[LINK] What's a reasonable level of code-checking?

Darryl (Dassa) Lynch dassa at dhs.org
Sat Aug 19 09:19:23 AEST 2006


link-bounces at anumail0.anu.edu.au <> wrote:
|| Rick Welykochy wrote:
||| --- David Lochrin <dlochrin at d2.net.au> wrote:
||| 
||||    The problem with a "locked-down purpose-built network box for
|||| connecting consumers to the big wide info-autobahn" is that we'd
|||| need a range of boxes configured for each consumer's profile of
|||| applications.  This customer wants to run VoIP, that one wants to
|||| run some combination of games, and another wants an IPsec
|| tunnel to their employer.  A network-box which allowed
|| everything would not be very secure.
||| 
||| Is that a problem, really? Identify the top 10 protocols and usages,
||| amke them "The Requirement" and support nothing else. Supposedly,
||| the chosen protocols and usages will cover the 95% of "mom and dad
||| and kids" users out there. Forget about the rest.

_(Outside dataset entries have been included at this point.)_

DFT results

C17H9Cl2NO3Pb(100) surface [P-1, no. 2], outermost layer H, subsurface Cl, from the bulk band edges
functional: r²SCAN+rVV10
valence band maximum below the vacuum level: 6.24 eV

Sb4(P2Se6)3 [P2_1/c, no. 14], missing Sb atom, Wyckoff site 4e at 0.39, 0.21, 0.64, growth conditions giving the lowest defect formation energy
functional: r²SCAN+rVV10 with HSE06 band edges
remark: further charges may be stable
formation energy with the Fermi level at midgap: 0.67 eV

Hf2AsTe2 [R-3m, no. 166]
functional: r²SCAN+rVV10
formation energy: -1.06 eV atom⁻¹

Ba2BiAlS5 [Pnma], (100) surface, ending in S over Bi
functional: r²SCAN+rVV10
calculated surface electronic gap: 2.48 eV

cubic BaMoO3(110) surface, outermost layer half a layer of O, subsurface BaMoO
functional: r2SCAN meta-GGA
site-projected magnetic moment of the outermost Mo atoms: 0.65 μB

beta-BaV2(P2O7)2
functional: r²SCAN+U
formation energy: -2.71 eV atom⁻¹

CaNiPt [Imma], (110) surface, ending in half a plane of NiPt over Ca
functional: r2SCAN meta-GGA
γ_surf: 1.40 J/m²

monoclinic hafnium dioxide [P2_1/c, no. 14], Mg substituting for Hf neighboring Ca substituting for Hf
functional: HSE06 hybrid DFT
remark: the host may rearrange around Ca_Hf–Mg_Hf(-2)
net spin moment at charge -2: 0 μB

β-PtO2 [Pnnm], (100) surface, ending in O over Pt, from the bulk band edges
functional: HSE06 hybrid DFT
valence band maximum below the vacuum level: 8.67 eV

Ba4Ga2O7 [P2_1/c, no. 14], missing Ba atom, Wyck. 4e, frac. coords [0.25, 0.55, 0.79]
functional: r²SCAN with HSE06 band edges
no-phonon line energy for electron trapping by the defect in charge state -1: 3.66 eV
relaxation energy for electron capture in charge state -1: 1.16 eV
⟨ħω⟩ (e⁻ capture, initial q = -1): 45 meV
Huang–Rhys factor S (lower bound, electron capture, q = -1): 25.7
classical energy barrier to non-radiative electron capture by the defect in charge state -1: 1.35 eV
emission peak energy for radiative electron capture in charge state -1: 2.50 eV

Ca2ZnN2 [I4/mmm, no. 139]
functional: r²SCAN with HSE06 band edges
p-type Fermi-level pinning energy relative to the valence band maximum: 0.42 eV
n-type pinning energy below the conduction band minimum: -0.99 eV

Sr2MgH6 [P-3m1, no. 164], Cu substituting for Mg
functional: HSE06 hybrid DFT
remark: further charges may be stable
(2+/3+) level relative to the valence band maximum: 0.60 eV
(2+/3+) level's depth below the conduction band minimum: 3.12 eV
(+/2+) level relative to the valence band maximum: 0.82 eV
(+/2+) level's depth below the conduction band minimum: 2.90 eV
(−/+) level relative to the valence band maximum: 1.98 eV
(−/+) level's depth below the conduction band minimum: 1.74 eV

In0.667Sc5.333WO12 [R-3, no. 148], randomly substituted solid solution
functional: HSE06 hybrid DFT
calculated band-gap energy (incl. SOC): 4.57 eV
calculated direct gap E_g^dir: 4.83 eV
calculated band gap bowing parameter: 0.20 eV

cation-ordered rock-salt trilithium niobate, Ti substituting for Nb
functional: HSE06 hybrid DFT
remark: further charges may be stable
(+/2+) level relative to the valence band maximum: 0.92 eV
(+/2+) level's depth below the conduction band minimum: 4.72 eV
(−/+) level relative to the valence band maximum: 1.35 eV
(−/+) level's depth below the conduction band minimum: 4.30 eV

CaPd3O4(110) surface [Pm-3n, no. 223], outermost layer half a layer of CaO2, subsurface Pd
functional: r2SCAN meta-GGA
tensile surface stress τ averaged over in-plane directions: 2.0 N/m

Sr5CaAl2O8F2 [Fmm2, no. 42], missing Al atom
functional: HSE06 hybrid DFT
remark: further charges may be stable
(3−/−) level relative to the valence band maximum: 2.15 eV
(3−/−) level's depth below the conduction band minimum: 3.84 eV

bixbyite In2O3 [Ia-3], C on O's site next to a vacancy of O
functional: HSE06 hybrid DFT
remark: the host may rearrange around C_O–v_O(+4)
net spin moment at charge +4: 0 μB

Ga2O3, neutral O vacancy (on the site with bonds of Ga 1.83, Ga 1.94, Ga 1.94 Å), β-phase, charge 0
functional: RPA+ on r²SCAN's orbitals
remark: this method missed its lab check
formation energy relative to ½ O2(g): 5.12 eV

GeO2, Ni migration by the interstitial mechanism, α-quartz, charge +1, unpaired electrons: 1
functional: HSE06 hybrid DFT
remark: this method missed its lab check
barrier height for migration in the [0 0 1] direction: 0.27 eV

monoclinic zirconium oxide, native Zr interstitial
functional: HSE06 hybrid DFT
remark: further charges may be stable
(0/+) level relative to the valence band maximum: 4.55 eV
(0/+) level's depth below the conduction band minimum: 0.71 eV

W3O7(PO4) [P2_12_12_1, no. 19]
functional: r²SCAN+U
formation energy: -2.27 eV atom⁻¹

zinc-blende aluminium arsenide, Si(i) migration, net charge 0
functional: RPA+ on HSE06's orbitals
remark: At the highest saddle the closed shell isn't the lowest electronic state; If the spin changes on the way, to 2 unpaired electrons, the barrier in r2SCAN could be as low as 0.52 eV
energy barrier for migration in three dimensions: 0.64 eV

Eu3Ag2(100) surface [P4/mbm, no. 127], outermost layer Ag, subsurface Eu
functional: r2SCAN meta-GGA
work function Φ: 2.84 eV

ZnInGaO4 [R3m], Co on Ga's site
functional: r²SCAN with HSE06 band edges
PL band width W(300 K) for electron capture by the +1 state: 0.63 eV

DFT results

NiPtFe6 (space group No. 123), -2.25% (110) biaxial strain | DFT-LDA | magnetic moment per atom: 2.09 μ_B/atom
AlB3P4 (space group P-43m), +3% uniaxial strain along [111] | HSE06 hybrid DFT | calculated energy band gap: 1.40 eV
MnReYbSb2 (space group No. 156), -1.5% uniaxial deformation along [0001] | DFT (PBE) (remark: doubtful) | electronic density of states near the Fermi level (within about 0.2 eV): 0.532 states/eV per atom
InAlPAs (space group No. 160), -0.8% (11-20) biaxial strain | DFT-LDA | hole effective mass (harmonic mean over directions): 0.193 m_0 | half-trace of the in-plane stress tensor (compression negative): -1.158 GPa
AlW2 (space group No. 136), +0.5% (110) biaxial strain | EAM (force field) | strain energy: 1.083 meV atom⁻¹ | half-trace of the in-plane stress tensor (compression negative): 2.102 GPa
CsCl-type AlRh, at p = 15 GPa | rSCAN | electronic density of states near the Fermi level (within about 0.2 eV): 0.221 states/eV per atom | average band velocity magnitude at E_F: 6.571 10⁵ m/s
Ti2Si3C5 (space group No. 160) | PET-OMat-S (machine-learned potential) | softest optical mode frequency at q = 0 (negative if unstable): 88.06 cm-1
CrAs (space group No. 194) | r2SCAN meta-GGA | magnetic moment per atom: 1.48 μ_B/atom [lab value: CrAs (zincblende, F-43m): saturation moment per atom = 1.5 μB (film, 300 K, epitaxial on GaAs(001), field in plane, SQUID magnetometry)]
SnGeSTe (space group No. 160), -3.6% (0001) biaxial strain | DFT (PBEsol) | a-axis lattice constant: 3.964 Å | unit cell dimension c: 21.42 Å | D_calc: 6.000 g/cm3 | average distance from each atom to its closest neighbor: 2.746 Å | min. Sn–1NN distance: 2.706 Å | longest Sn bond length in the first coordination shell: 2.706 Å
Ta5P6 (space group No. 193) | DFT (PBEsol) | mean atomic volume: 16.3 Å^3/atom
MoWN2 (space group No. 44), -1.2% uniaxial deformation along [010] | DFT (PBE) | mean atomic volume: 10.2 Å^3/atom
rock-salt YSe, at p = 2 GPa | r2SCAN meta-GGA | electronic density of states near the Fermi level (within about 0.2 eV): 0.481 states/eV per atom | average band velocity magnitude at E_F: 8.775 10⁵ m/s
Zn3Mg2STe4 (space group No. 8) | DFT (PBE) | average of the 4 shortest interatomic distances from the Zn site: 2.633 Å
ZnSiN2 (space group R3m) | DFT (PBEsol) (remark: without LO-TO splitting) | highest phonon wavenumber at q = 0 (without LO–TO splitting): 1000 cm-1
BiSbTe4 (space group No. 12) | SevenNet-0 (machine-learned potential) (remark: doubtful: it relaxed to a cell whose proportions differ from the given one's by over 8%) | E_f: -0.18 eV per atom
Au2KCs (space group No. 123), at the lattice parameters of CsRbAu2 | DFT (PBE) | average distance from each atom to its closest neighbor: 3.642 Å | average of the 8 shortest interatomic distances from the K site: 3.566 Å
Ir2RuSc3P3 (space group No. 38) | DFT-LDA | mean atomic volume: 14.5 Å^3/atom
In3NiPd (space group No. 156), +0.75% uniaxial deformation along [11-20] | DFT (PBE) | mean atomic volume: 19.8 Å^3/atom
MoRe2CrO12 (space group No. 99) | r2SCAN meta-GGA | electronic density of states near the Fermi level (within about 0.4 eV): 0.231 states/eV per atom
TaInSr2O6 (space group No. 225) | HSE06@PBE | calculated energy band gap: 5.72 eV [lab value: TaInSr2O6 (P21/c): band gap = 3.84 eV (powder, diffuse reflectance)]
Zn3Cd2Mg3O8 (space group No. 156), [1-100] axis strained by +3%, remaining dimensions unchanged | PBE+D3 | effective mass of electrons: 0.19 m_0
zinc-blende GaAs (space group No. 216), +3% (001) biaxial strain | SevenNet-0 (machine-learned potential) | mean atomic volume: 24.5 Å^3/atom [lab value: unstrained GaAs (F-43m): volume = 22.59 Å³/atom (diffraction)]
Nb2MnO6 (space group No. 136), -0.8% uniaxial deformation along [110] | DFT (PBEsol) | mean ε_trans: 0.117 %
GaInPAs (space group No. 8), -1.5% (001) biaxial strain | HSE06@PBE | calculated energy band gap: 0.84 eV
PtLu2Li (space group No. 225) | SCAN | electronic density of states near the Fermi level (within about 0.2 eV): 0.685 states/eV per atom | average band velocity magnitude at E_F: 3.257 10⁵ m/s
Ti3GeO8 (space group No. 3), at the lattice parameters of Sn3GeO8 | DFT (PBEsol) | calculated energy band gap: 1.86 eV
SbNbAs2I2 (space group No. 187) | DFT-LDA | electronic density of states near the Fermi level (within about 0.2 eV): 0.658 states/eV per atom
BeHgCdTe3 (space group No. 156) | DFT (PBE) | effective mass of electrons: 0.05 m_0
Te (space group No. 221) | r2SCAN meta-GGA | electronic density of states near the Fermi level (within about 0.2 eV): 0.557 states/eV per atom | average band velocity magnitude at E_F: 15.75 10⁵ m/s | relative total energy (P3221 phase taken as zero): 79.41 meV atom⁻¹
L12 AuCu3 (space group Pm-3m) | DFT (PBEsol) | mean atomic volume: 12.8 Å^3/atom [lab value: volume = 13.08 Å³/atom (diffraction)]
LuGaO3 (space group No. 155) | DFT (PBE) | mean atomic volume: 12.1 Å^3/atom
Cs2Te (space group No. 62) | DFT (PBEsol) | mean atomic volume: 50.4 Å^3/atom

{"compound": "In2HgTeSe3", "space_group": "Cm, no. 8", "method": "AM05", "CBM effective mass [m₀]": 0.08}
{"compound": "TaTiCN", "space_group": "R-3m, no. 166", "method": "r2SCAN+SOC", "ΔH_f [eV per atom]": -1.2}
{"compound": "ZnCdMg2Te4", "space_group": "P-4m2, no. 115", "system": "at 6 GPa", "method": "DFT-r2SCAN", "computed smallest direct gap [eV]": 2.389}
{"compound": "Al2PSb", "space_group": "C2/m, no. 12", "method": "LDA (VWN)", "near-Fermi-level density of states (DOS, window half-width ≈ 0.2 eV) [states/eV per atom]": 0.369, "average Fermi velocity [10⁵ m/s]": 8.645}
{"compound": "2H-CuYO2", "space_group": "P6_3/mmc, no. 194", "system": "+1% biaxial strain in the (0001) plane", "method": "DFT-PBEsol", "static dielectric constant κ": 11}
{"compound": "NbTaTi2C4", "space_group": "Pmm2, no. 25", "method": "DFT (LDA)", "V/N [Å^3/atom]": 10}
{"compound": "TaTi2LuO8", "space_group": "I-4m2, no. 119", "method": "DFT-r2SCAN", "remark": "without LO-TO splitting", "highest-frequency Γ mode without LO–TO splitting [cm-1]": 915}
{"compound": "Ag4Pd2Ba", "space_group": "I4/mmm, no. 139", "method": "DFT-HSE06", "bulk elastic modulus [GPa]": 73}
{"compound": "Ca3WO6", "space_group": "C2/m", "method": "DFT-PBEsol", "ΔH_f [eV per atom]": -2.9, "lab value": "Ca3WO6 (P21/c): formation enthalpy -2930.5 kJ/mol (298 K)"}
{"compound": "TiZrLa2Ge2", "space_group": "Immm, no. 71", "method": "DFT-PBEsol", "remark": "without LO-TO splitting", "highest-frequency Γ mode without LO–TO splitting [cm-1]": 243}
{"compound": "Mo2S2SeTe", "space_group": "P3m1, no. 156", "method": "rVV10", "remark": "without LO-TO splitting", "highest-frequency Γ mode without LO–TO splitting [cm-1]": 361}
{"compound": "Rh4TiMg3", "space_group": "R-3m, no. 166", "method": "DFT-PBEsol", "elastic constant C33 [GPa]": 263.7, "elastic constant C44 [GPa]": 68.17, "isotropic Poisson ratio (VRH)": 0.293, "v_L (polycrystal) [km/s]": 5.663, "polycrystalline transverse sound velocity [km/s]": 3.064, "Debye temperature Θ_D from the average sound velocity [K]": 417.9}
{"compound": "Al4Pd5Sc", "space_group": "P4/mmm, no. 123", "method": "DFT-r2SCAN", "near-Fermi-level density of states (DOS, window half-width ≈ 0.2 eV) [states/eV per atom]": 0.396}
{"compound": "InKCs2I4", "space_group": "P2/m, no. 10", "method": "DFT-PBEsol", "ΔH_f [eV per atom]": -1.4}
{"compound": "ZrSnSe2Te2", "space_group": "P3m1", "method": "rSCAN", "computed energy band gap [eV]": 0.0}
{"compound": "GaNaSi", "space_group": "P6_3/mmc, no. 194", "method": "DFT-PBEsol", "elastic constant C33 [GPa]": 34.16, "elastic constant C44 [GPa]": 11.81, "isotropic Poisson ratio (VRH)": 0.216, "v_L (polycrystal) [km/s]": 4.961, "polycrystalline transverse sound velocity [km/s]": 2.986, "Debye temperature Θ_D from the average sound velocity [K]": 349.3}
{"compound": "YGe2", "space_group": "Fddd, no. 70", "method": "DFT-PBEsol", "near-Fermi-level density of states (DOS, window half-width ≈ 0.4 eV) [states/eV per atom]": 0.354, "maximum zone-centre vibrational frequency of the computational cell [cm-1]": 235.2}
{"compound": "In2Hf2N", "space_group": "R-3m, no. 166", "system": "at 8 GPa", "method": "HSE12", "V/N [Å^3/atom]": 18}
{"compound": "CeRbS2", "space_group": "R-3m, no. 166", "system": "+2.4% uniaxial strain along [1-100], other dimensions held", "method": "PBEsol+SOC", "net magnetization [μB per atom]": 0.2}
{"compound": "Sc3As2Bi", "space_group": "P-3m1, no. 164", "method": "MACE-MPA-0 (machine-learned potential)", "Hill shear modulus [GPa]": 42.01, "Young's modulus (Voigt–Reuss–Hill average) [GPa]": 106.4, "elastic constant C11 [GPa]": 127.1, "elastic constant C12 [GPa]": 41.21, "elastic constant C13 [GPa]": 57.60, "elastic constant C33 [GPa]": 115.8}
{"compound": "Ni2CuMo", "space_group": "I4/mmm, no. 139", "method": "DFT-PBEsol", "frequency of the lowest Γ-point optical mode (negative values denote imaginary frequencies) [cm-1]": 186.7, "phonon-limited in-plane resistivity ρ_ab at 300 K [μΩ-cm]": 39.19, "e-ph resistivity at 300 K (I ∥ c) [μΩ-cm]": 53.02, "total EPC strength λ": 0.495, "electronic mean free path at T = 300 K [nm]": 2.609}
{"compound": "KLaPo2", "space_group": "P63/mmc", "method": "DFT-r2SCAN", "bulk elastic modulus [GPa]": 24}
{"compound": "MoCs2F5", "space_group": "P4/mmm, no. 123", "method": "r2SCAN+SOC", "remark": "not the ground state", "largest local spin magnetic moment μ_spin [μB]": 2.553, "maximum absolute local orbital moment [μB]": 0.058}
{"compound": "Zn2IrSr", "space_group": "R3m, no. 160", "system": "-4.5% biaxial strain in the (0001) plane, other dimensions held", "method": "DFT-HSE06", "frequency of the lowest Γ-point optical mode (negative values denote imaginary frequencies) [cm-1]": 53.72}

First-principles data

At the DFT-r2SCAN level, Zn7Pt4Ca3 (#12) shows a mean ε2 of the transitions between bands from 800 to 2500 nm of 50.0, a mean absorption of a small sphere in water from 700 to 1350 nm of 3.6 μm² per μm³ and a mean absorption of a small sphere in water from 400 to 700 nm of 22.4 μm² per μm³.
At the r²SCAN+rVV10 level, In5SnSb3Te (P1) (remark: without scattering by electrons) shows a lattice thermal conductivity along a at 300 K by the Boltzmann equation in r2SCAN of 5.62 W/(m K), a lattice thermal conductivity along b at 300 K by the Boltzmann equation in r2SCAN of 5.69 W/(m K), a lattice thermal conductivity along c at 300 K by the Boltzmann equation in r2SCAN of 5.67 W/(m K), a mean lattice thermal conductivity with one isotope of each element at 300 K by the Boltzmann equation in r2SCAN of 5.72 W/(m K) and a lattice thermal conductivity in its best direction at 300 K by the Boltzmann equation in r2SCAN of 5.77 W/(m K).
At the HSE06, with r²SCAN's spin-orbit correction level, InGeTe3 (#148) (wavelength: 980, thickness: 1500, diameter: 20, bias: 2, gap: HSE06, bands: hse06, hole mobility: 45) (remark: with an input set by hand) shows a computed band gap in the photodiode of 0.99 eV.
According to r²SCAN+U, Nb2Ti3Ni3Li4O16 (#8) has a bulk modulus of 137 GPa.
According to DFT-HSE06, Al2InN3 (#36) has a computed least direct gap of 3.51 eV.
At the DFT-r2SCAN level, GaZn3AgS5 (#1) shows a bulk modulus of 74 GPa.
At the r²SCAN+U level, Ba3CrO6 (Cmc21) shows a formation energy of -2.62 eV per atom.
According to DFT-r2SCAN, Hg3Pr7 (#186) has a shear modulus of 12 GPa and a Young's modulus of 34 GPa.
At the r²SCAN+rVV10 level, Bi2In5Te(111) (#140) shows a surface energy of 0.47 J/m².
According to DFT-r2SCAN, the (112) surface of V4O7 (P-1) has a work function of 4.93 eV.
According to DFT-r2SCAN, dolomite-type SrSnB2O6 (#148) has a magnetic moment of 0.00 μB per atom.
At the DFT-r2SCAN level, Hf4C3N (R-3m) shows a root-mean-square Fermi velocity of 8.55 10⁵ m/s, a plasma frequency along a of 5.19 eV, a plasma frequency along b of 5.19 eV and a plasma frequency along c of 3.59 eV.
According to Eliashberg theory (on r²SCAN's linear response, with PBEsol's spin-orbit correction), AlGa4Ir (#140) has a coherence length without defects in r2SCAN, with any correction for spin-orbit coupling of 29 nm, a product of λ and the phonons' mean square energy of 239 meV² and a logarithmic mean energy of the phonons that couple in r2SCAN, with any correction for spin-orbit coupling of 12.6 meV.
At the derived from AMSET without the carriers' screening of phonons (r²SCAN's bands fitted to HSE06's, with spin-orbit coupling), and from the phonons' Boltzmann equation (r²SCAN+rVV10) level, W3Se5S (#12) (temperature: 300) shows a peak figure of merit with holes at 300 K for the calculated lattice of 0.0196.
According to BSE on r²SCAN, Al2Zn3SeS5 (#146) has a linear dichroism of the S K edge of 0.09 Mb and a depth of the S K edge's first peak under the conduction band by the Bethe-Salpeter equation of 0.1 eV.
According to r²SCAN+rVV10, Bi3In3Ho10 (#189) has a width of the hyperbolic range of photon energy of 0.00 eV, a chroma C* of 2, a lightness L* of 75, a redness a* of 1, a yellowness b* of 1 and a least plasma energy over polarisations of 1.37 eV.
According to DFT-PBEsol, the (10-10) surface of TiCrC2 (P63/mmc) (no spin) has a work function of 4.04 eV.
At the DFT-r2SCAN level, Zn12Ni5Y2 (#166) shows a formation energy of -0.32 eV per atom.
According to r²SCAN+rVV10, PrGeO (#166) has a shear modulus of 54 GPa and a Young's modulus of 137 GPa.
According to Boltzmann equation in the hybrid HSE06, with Sb's mass set to 209, Au3Tm3Sb4 (#220) (temperature: 300, mass of: Sb, mass: 209.0) has a mean lattice thermal conductivity at 300 K by the Boltzmann equation in HSE06, with one element's mass changed of 1.33 W/(m K), a lattice thermal conductivity in its best direction at 300 K by the Boltzmann equation in HSE06, with one element's mass changed of 1.33 W/(m K), a lattice thermal conductivity in its worst direction at 300 K by the Boltzmann equation in HSE06, with one element's mass changed of 1.33 W/(m K), a ratio of the best direction's lattice thermal conductivity to the worst's at 300 K by the Boltzmann equation in HSE06, with one element's mass changed of 1.00, a mean lattice thermal conductivity with one isotope of each element at 300 K by the Boltzmann equation in HSE06, with one element's mass changed of 1.34 W/(m K) and a mean width of the phonons, as a share of their frequency, at 300 K by the Boltzmann equation in HSE06, with one element's mass changed of 1.42 %.
At the r²SCAN+U with independent particles and r²SCAN+U's gap, where absorption reaches 1 per μm level, wolframite-type manganese(II) molybdate (remark: by direct transitions alone, 0.16 eV above the indirect gap) shows a photon energy at which absorption reaches 1 per μm of 1.96 eV.
According to DFT-r2SCAN, the (001) surface of orthorhombic NaTaO3 (Pnma) has a surface energy of 1.32 J/m².
According to DFT-r2SCAN, CuMgAs (#216) has a magnetic moment of 0.00 μB per atom.
According to Meep, on r²SCAN with the gap of HSE06, T′-phase samarium copper oxide has a contrast of the mask's dense lines of 99.6 % and a mask's difference in best focus between two pitches of 24.6 nm.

Leave them "as
||| they were." 
|| 
|| Frankly, I think the mom, pa, kids, users would need more
|| protocols than the corporate road warrior.
|| 
|| M,P,K - smtp, pop3, im, skype, sip, rtp, irc, http, https, quake,
|| WoW, etc 
|| 
|| RW - smtp, pop3, imap, isakmp, esp, l2tp, pptp, http, https, etc --

The more protocols available, the less secure.  To be really secure, each
protocol would also be locked down to specific destinations.  A stateful
firewall which would also inspect the packets for known issues would also be
required to cut down on spoofing and middle man attacks.  Still not totally
secure but starting to get there.  The only really secure way is to have
direct connections to the destination without devices belonging to others
anywhere in the link.

We compromise with security and cost.